Wood Fire Recipes

Clay Bodies


Sandy Stoneware:

40 – EPK
28 – Goldart
16 – Custer
12 – Silica (fine)
4 – Sand (coarse)

100# total dry weight

Sam Chumley

Sam Chumley

Notes: This stoneware is very strong while throwing and altering. The sand gives it a rough texture while throwing and trimming. Surface compression pushes the sand particles back down into the clay, or soft sponging can expose the sand and enhance the texture. Exposed sand fluxes leaving cratered pits in the fired surface yielding a localized metallic sheen. This body also flashes very well with a rich range of orange and toasty browns. – Notes from Sam Chumley

 


 

Levin Porcelain:

55 – Tile 6 Kaolin
2 – Bentonite
2 – Redart
30 – Custer Feldspar
20 – Silica

109# total dry material

Sam Chumley

Sam Chumley

Notes: This porcelain is very glassy in the wood kiln and has a strong tendency to carbon trap and grow crystals in the glassy surface. The small addition of redart gives the body a pink tone in its raw form, but aids in flashing quality in the wood kiln. Flashing colors range from heavy orange-pink blushes to to deeper orange-brownish tones. When this body carbon traps it appears to be a very glossy blue-gray with colorful surface crystals. Glassier sections of this body have a lot of visual depth. Higher areas in the wood kiln tend to yield the orange-brownish tones with less impressive surface.

 


 

Crunchy Porcelain:

60 – Tile 6
11 – OM#4
12 – Minspar
12 – Neph Sye
5 – Sand (coarse)

100# total dry weight

Notes: This is a soft porcelain excellent for throwing and altering forms. The coarse sand in the mixture lends throwing stability and green strength for altering. Tile 6 Kaolin lends rich browns with rusty orange to dark yellow flashing in the wood kiln. The sand gives a crunchy texture to the fired body where it fluxes out of the surface leaving metallic white spots. *no photos yet* – Notes from Sam Chumley

 


 

Smooth White Stoneware:

40 – EPK
25 – OM#4
13 – Goldart
15 – Custer Feldspar
5 – Silica (fine)

98# total dry material

Sam Chumley

Sam Chumley

Notes: This body is very smooth and plastic with durable throwing strength. It throws, alters, and trims very well but it requires lots of compression due to the shrinkage rates of the kaolin and ball clay in the recipe.

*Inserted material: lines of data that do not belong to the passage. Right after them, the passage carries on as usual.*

First-principles data

## HfTiO4 (space group Pc)
PBEsol results
volume: 10.7 Å³ per atom

## alpha-V2O5 (space group Pmmn)
MACE-MPA-0+D3(BJ) (machine-learned potential) results
volume: 13.1 Å³ per atom
observed: volume = 12.80 Å³/atom (292 K, diffraction)

## LiGe2N3 (space group Cmc2_1)
PET-OMAD-S (machine-learned potential) results
volume: 11.1 Å³ per atom

## NiO2 (space group Fd-3m)
vdW-DF2 results
volume: 11.2 Å³ per atom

This body holds up well to long hot firings and requires the extended time at top temperature in the wood kiln to develop its subtle range of color changes. This body stays in the brown tones but when ash builds up blue and green coloration forms over top to create subtle color shifts. This clay body also varies in texture from satin matte to super high gloss with a range in between based on exposure to atmospheric conditions. – Notes from Sam Chumley

 


 

Crunchy Stoneware:

44 – Helmer Kaolin
28 – Goldart
16 – Custer Feldspar
12 – Silica

Add coarse sand to taste.
100# total dry material

Notes: This recipe is a variation of the sandy stoneware recipe; modified to be a slightly drier body with added kaolin. Sand can be an addition to this body to your preference rather than figured into the 100# batch as with the other recipe. The more sand that is added the grittier it will be to throw as well as the crunchier it will be after firing. *new recipe no photos yet*

 


Slips and Glazes


 

Sharkskin Shino:

7500g – Neph Sye
2500g – OM#4
600g – Soda Ash

10,600 gram total dry material

Notes: This is a very simple recipe for a shino, and it works quite well. Smooth clay bodies will render a smooth semi gloss surface and textured clays with sand or grog it will leave tiny pinholes or divots in the glaze. Also, the iron content of clay will effect fired color as well. Porcelains and white stonewares lend the pink-orange tones where darker stonewares yield deeper reddish-oranges. As with other shinos thicker applications will go creamy white. This is an all around good stable glaze. It has nice variation depending on application but with dependable results.

 


 

Tile 666 Slip:

2500g – Tile 6
1000g – OM#4
750g – Neph Sye
750g – Minspar

5,000 gram total dry material.

Sam Chumley

Sam Chumley

Notes: This slip can be applied in varying thicknesses to leather hard greenware. It yields rusty oranges, deep browns, and yellow flashing with a matte surface texture. It can crackle around seams so dry slowly. This slip can be applied thinner and dipped or it can be applied thick with a brush or hand. It might be possible to apply a thin coat sprayed onto bisqueware too, experimentation could yield nice results. Small additions of sand to the slip can create a nice pitted texture when heavily fluxed by ash it yields an orange peel texture that resembles salt fired surfaces. Also worthy of experimentation is minor additions of redart or other red clays for enhanced flashing color. The image provided is this thick slip, layered with the same slip applied over the texture with a small addition of redart.